▶ [Task brief]: All lines from the one with "RbGeBrI2; Cm; +3.6%" through the last are to be given again exactly as they stand in the data below, and only those.

◇ ◇ ◇ ◇ ◇ ◇ ◇

DFT results

Crystal; Space group; Case; Theory; Remark; top zone-centre optical mode [1/cm]; experiment
zinc-blende BP; F-43m; -; PBE+D3(BJ); without LO-TO splitting; 821; highest zone-centre phonon = 794 cm⁻¹ (zinc blende, 300 K, Raman scattering)
tetragonal lead titanium oxide; P4mm, no. 99; -; PBE; without LO-TO splitting; 749; highest zone-centre phonon = 626.8 cm⁻¹ (tetragonal perovskite, ceramic, 300 K, unpolarised Raman)
2H-Si0.5Ge0.5; -; under biaxial strain of +2.4% in the (0001) plane; Tersoff (force field); without LO-TO splitting; 435; Si0.5Ge0.5 (diamond-type random alloy, Fd-3m): highest zone-centre phonon = 490 cm⁻¹ (film, 300 K, Raman scattering)
half-Heusler SnPdHf; F-43m, no. 216; -; PBEsol; without LO-TO splitting; 193; -
RbCuH2O2; C2; -; MACE-MPA-0+D3(BJ) (machine-learned potential); without LO-TO splitting; 3542; -
MgSc2GeO6; P4/mmm; -; MACE-MPA-0 (machine-learned potential); without LO-TO splitting; 916; -
WZrN; P3m1, no. 156; -; PBE; without LO-TO splitting; 538; -
LiBiZr2O6; Pmm2; -; MACE-MPA-0+D3(BJ) (machine-learned potential); without LO-TO splitting; 766; -
Cd2RbAsSe; I-4m2, no. 119; -; PBE; without LO-TO splitting; 185; -
1T-vanadium(IV) sulfide; P-3m1, no. 164; cell parameters taken from TaS2; vdW-DF-C09; without LO-TO splitting; 367; unstrained VS2 (P-3m1): highest zone-centre phonon = 390 cm⁻¹ (powder, 5 K, far-infrared absorption in a CsI pellet)
RbGeBrI2; Cm; +3.6% uniaxial strain along [001]; PBEsol; without LO-TO splitting; 178; -
hexagonal tungsten mononitride; P-6m2, no. 187; -; PBE; without LO-TO splitting; 458; -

◇ ◇ ◇ ◇ ◇ ◇ ◇

▶ [Solution for this exercise]:
RbGeBrI2; Cm; +3.6% uniaxial strain along [001]; PBEsol; without LO-TO splitting; 178; -
hexagonal tungsten mononitride; P-6m2, no. 187; -; PBE; without LO-TO splitting; 458; -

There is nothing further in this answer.